“Which is more vital
fame or health
which is more precious
health or wealth
which is more harmful
loss or gain
the deeper the love
the higher the cost
the bigger the treasure
the greater the loss
who knows contentment
thus suffers no shame
and who knows restraint
encounters no trouble
while enjoying a long life”
(Taoteching, verse 44, translation by Red Pine)
HUANG MAO-TS’AI says, “What the world calls fame is something external. And yet people abandon their bodies to fight for it. What the world calls wealth is unpredictable. And yet people sacrifice their bodies to possess it. How can they know what is vital or precious? Even if they succeed, it’s at the cost of their health.”
SSU-MA KUANG says, “Which is more harmful: to gain wealth and fame and lose one’s health or to gain one’s health and lose wealth and fame?”
LU HUI-CH’ING says, “Heroes seek fame and merchants seek wealth, even to the point of giving up their lives. The first love fame because they want to glorify themselves. But the more they love fame, the more they lose what they would really glorify. Hence, the cost is high. The second amass wealth because they want to enrich themselves. But the more wealth they amass, the more they harm what they would truly enrich. Hence, the loss is great. Meanwhile, those who cultivate Virtue know the most vital thing is within themselves. Thus, they seek no fame and suffer no disgrace. They know the most precious things is within themselves. Thus, they seek no wealth and encounter no trouble. Hence, they live long.”
LI HSI-CHAI says, “If we love something, the more we love it, the more it costs us. If we treasure something, the more we treasure it, the more it exhausts us. A little of either results in shame. A lot results in ruin. And regret comes too late. People who are wise are not like this. They know that they have everything they need within themselves. Hence, they do not seek anything outside themselves. Thus, those who would shame them find nothing to shame. They know their own limit, and their limit is the Tao. Hence, they don’t act unless it is according to the Tao. Thus, those who would trouble them find nothing to trouble. Hence, they survive, and surviving, live long.”
HO-SHANG KUNG says, “Excessive sensual desire exhausts our spirit. Excessive material desire brings us misfortune. The living keep their treasures in storerooms. The dead keep their treasures in graves. The living worry about thieves. The dead worry about grave robbers. Those who know contentment find happiness and wealth within themselves and don’t exhaust their spirit. If they should govern a country, they don’t trouble their people. Thus, they are able to live long.”

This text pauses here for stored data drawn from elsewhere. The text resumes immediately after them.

Values estimated by a neural network for known or invented materials (not simulated directly).

* C₇H₆CdP₄S₂ (No. 14): ML-r2SCAN+rVV10 universal elastic anisotropy index 2.4
* Fe₂Rb₃O₆ (No. 139): ML-r2SCAN+U universal elastic anisotropy index 1.1
* VBaTe₁₀O₂₁ (No. 2): ML-r2SCAN+U universal elastic anisotropy index 1.1
* Ca₅Ge₂As₂ (No. 55): ML-r²SCAN universal elastic anisotropy index 0.22
* Os₂TePS₂ (No. 156): ML-r2SCAN+rVV10 universal elastic anisotropy index 0.8
* AlCoV (No. 63): ML-r²SCAN universal elastic anisotropy index 0.4
* NiCaTe₃O₈ (No. 166): ML-r2SCAN+U universal elastic anisotropy index 1.9
* TeBr2 (R-3m): ML-r2SCAN+rVV10 universal elastic anisotropy index 2.1
* C₄H₁₀BaN₈O₆ (No. 2): ML-r²SCAN universal elastic anisotropy index 4
* Ca2ZnWO6 (P21/c): ML-r²SCAN universal elastic anisotropy index 0.19
* SnTiCo₂ (No. 225): ML-r²SCAN universal elastic anisotropy index 0.3
* Bi₅MnSc₃ (No. 193): ML-r2SCAN+rVV10 universal elastic anisotropy index 1.4
* Nd₃SiN₃ (No. 11): ML-r²SCAN universal elastic anisotropy index 0.20
* C₁₄H₈MnF₄N₄O₄ (No. 2): ML-r2SCAN+rVV10 universal elastic anisotropy index 6
* Zn₅Ag₄Mg (No. 123): ML-r²SCAN universal elastic anisotropy index 11
* Cd₃TeSe₂ (No. 147): ML-r2SCAN+rVV10 universal elastic anisotropy index 0.6
* SnZn₃Mg₄ (No. 25): ML-r²SCAN universal elastic anisotropy index 1.3
* Al₅Co₄Hf (No. 123): ML-r²SCAN universal elastic anisotropy index 0.4
* SnTiZr₂ (No. 123): ML-r²SCAN universal elastic anisotropy index 2.8
* Ti2Fe2Al3 (P6/mmm): ML-r²SCAN universal elastic anisotropy index 0.15
* CuZnSbO₆ (No. 6): ML-r²SCAN universal elastic anisotropy index 1.6
* Sc₅Se₄ (No. 87): ML-r²SCAN universal elastic anisotropy index 1.8
* In₂Ni₃Pd₃ (No. 47): ML-r²SCAN universal elastic anisotropy index 1.3
* RuY₂N₃ (No. 71): ML-r²SCAN universal elastic anisotropy index 0.25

Machine-learning estimates for known or invented materials (not simulated directly)

ML-r2SCAN with HSE06's shift gives amorphous lanthanum zinc oxynitride (La0.77Zn0.23O1.095N0.193) (remark: a learned potential made the glass; this method failed a lab check) an estimated Tauc band gap of 3.12 eV.

ML-r2SCAN with HSE06's shift gives a-Ba0.7Y0.22Hf0.08O1.19 (remark: a learned potential made the glass; this method failed a lab check) an estimated Tauc band gap of 4.06 eV.

ML-r2SCAN with HSE06's shift predicts that amorphous As36Ta64 (remark: a learned potential made the glass; this method failed a lab check) has an estimated Tauc band gap of 2.71 eV.

ML-r2SCAN with HSE06's shift predicts that a-Al0.67Si0.25Mg0.08O1.59 (remark: a learned potential made the glass; this method failed a lab check) has an estimated Tauc band gap of 5.79 eV.

ML-r2SCAN with HSE06's shift predicts that amorphous Hf97La3 oxide (remark: a learned potential made the glass; this method failed a lab check) has an estimated Tauc band gap of 5.47 eV.

ML-r2SCAN with HSE06's shift gives a-Bi0.54Ta0.46O1.96 (remark: a learned potential made the glass; this method failed a lab check) an estimated Tauc band gap of 3.91 eV.

ML-r2SCAN with HSE06's shift predicts that amorphous Sn49Sc37Ga14 oxide (remark: a learned potential made the glass; this method failed a lab check) has an estimated Tauc band gap of 3.40 eV.

ML-r2SCAN with HSE06's shift predicts that amorphous Hf49Si27Al14La10 oxide (remark: a learned potential made the glass; this method failed a lab check) has an estimated Tauc band gap of 5.89 eV.

ML-r2SCAN with HSE06's shift gives a-Bi0.71B0.29Ox (remark: a learned potential made the glass; this method failed a lab check) an estimated Tauc band gap of 3.41 eV.

ML-r2SCAN with HSE06's shift gives a-Al0.66Ta0.18Si0.16O1.76 (remark: a learned potential made the glass; this method failed a lab check) an estimated Tauc band gap of 5.17 eV.

ML-r2SCAN with HSE06's shift gives a-Si0.57Ta0.43O2.21 (remark: a learned potential made the glass; this method failed a lab check) an estimated Tauc band gap of 5.16 eV.

ML-r2SCAN with HSE06's shift gives BaO–HfO2 glass (66 mol% BaO, 34 mol% HfO2) (remark: a learned potential made the glass; this method failed a lab check) an estimated Tauc band gap of 4.62 eV.

ML-r2SCAN with HSE06's shift gives amorphous Ti86W14 oxide (remark: a learned potential made the glass; this method failed a lab check) an estimated Tauc band gap of 3.95 eV.

ML-r2SCAN with HSE06's shift predicts that a-Ta0.42Al0.2Nb0.2Hf0.18O2.21 (remark: a learned potential made the glass; this method failed a lab check) has an estimated Tauc band gap of 4.50 eV.

ML-r2SCAN with HSE06's shift gives amorphous Si70Al16B8Cu6 oxynitride with 13% N (remark: a learned potential made the glass; this method failed a lab check) an estimated Tauc band gap of 5.40 eV.

ML-r2SCAN with HSE06's shift predicts that amorphous Ta41Ti33La26 oxide (remark: a learned potential made the glass; this method failed a lab check) has an estimated Tauc band gap of 4.43 eV.

ML-r2SCAN with HSE06's shift gives a-Si0.41Zr0.35B0.24O1.88 (remark: a learned potential made the glass; this method failed a lab check) an estimated Tauc band gap of 5.70 eV.

ML-r2SCAN with HSE06's shift gives a-Zr0.56P0.39Ge0.05 (remark: a learned potential made the glass; this method failed a lab check) an estimated Tauc band gap of 2.98 eV.

ML-r2SCAN with HSE06's shift predicts that a-Hf0.47Te0.46La0.07O1.96 (remark: a learned potential made the glass; this method failed a lab check) has an estimated Tauc band gap of 3.92 eV.

ML-r2SCAN with HSE06's shift gives amorphous Ge35Si6Se59 (remark: a learned potential made the glass; this method failed a lab check) an estimated Tauc band gap of 1.36 eV.

ML-r2SCAN with HSE06's shift gives amorphous zinc aluminum oxynitride (Zn0.89Al0.11O0.703N0.234) (remark: a learned potential made the glass; this method failed a lab check) an estimated Tauc band gap of 2.15 eV.

ML-r2SCAN with HSE06's shift predicts that amorphous zirconium hafnium oxynitride (Zr0.78Hf0.22O1.556N0.296) (remark: a learned potential made the glass; this method failed a lab check) has an estimated Tauc band gap of 3.79 eV.

ML-r2SCAN with HSE06's shift predicts that a-Al0.61Se0.22Si0.17 (remark: a learned potential made the glass; this method failed a lab check) has an estimated Tauc band gap of 1.74 eV.

ML-r2SCAN with HSE06's shift gives a-As0.36Sb0.27P0.2Ge0.17 (remark: a learned potential made the glass; this method failed a lab check) an estimated Tauc band gap of 0.41 eV.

HUAI-NAN-TZU says, “Long ago Chih Po-ch’iao attacked and defeated Fan Chung-hsing. He also attacked the leaders of the states of Han and Wei and occupied parts of their territories. Still, he felt this wasn’t enough, so he raised another army and attacked the state of Yueh. But Han and Wei counterattacked, and Chih’s army was defeated near Chinyang, and he was killed east of Kaoliang. His skull became a drinking bowl, his kingdom was divided among the victors, and he was ridiculed by the world. This is what happens when you don’t know when to stop.”
We have it precisely backwards, you know. Oh, it is easy to say we know health is more vital, more precious, than fame and wealth. But, as we also know, actions speak louder than words. And our actions do speak loudly, and unequivocally. We make ourselves sick chasing fame and wealth, external things. When, instead, we should be considering the most vital and precious thing is that very internal thing, we prove by our actions, we despise.
What is our problem? Lao-tzu has the answer for us, in today’s verse, if we will only learn it. Our problem is we don’t really know which is more harmful, loss or gain. That is what trips us up. To understate things quite a bit.
If only we understood. If only we realized. The deeper the love, the higher the cost. The bigger the treasure, the greater the loss. Chasing after fame and wealth, is that gain? At the loss of something as vital, as precious, as our very lives?
If only we understood. If only we realized. Those who know contentment, in other words, those content with what they already have, who don’t go chasing anything external, suffer no shame. Those who know contentment, know restraint. And those who know restraint encounter no trouble. That, my friends, is living. It is a long life of enjoyment. And it sure beats merely existing.
Red Pine introduces the following sages with today’s verse:
HUANG MAO-TS’AI (FL. 1174-1190). Scholar and military official. Lao-tzu-chieh.
SSU-MA KUANG (1019-1086). One of the most famous writers and political figures of the Sung dynasty and adversary of Wang An-shih. His multi-volume history of China remains one of the most thorough treatments of China’s past up through the T’ang dynasty. His commentary interprets Lao-tzu’s text using Confucian terminology and neo-Confucian concepts. Tao-te-chen-ching-lun.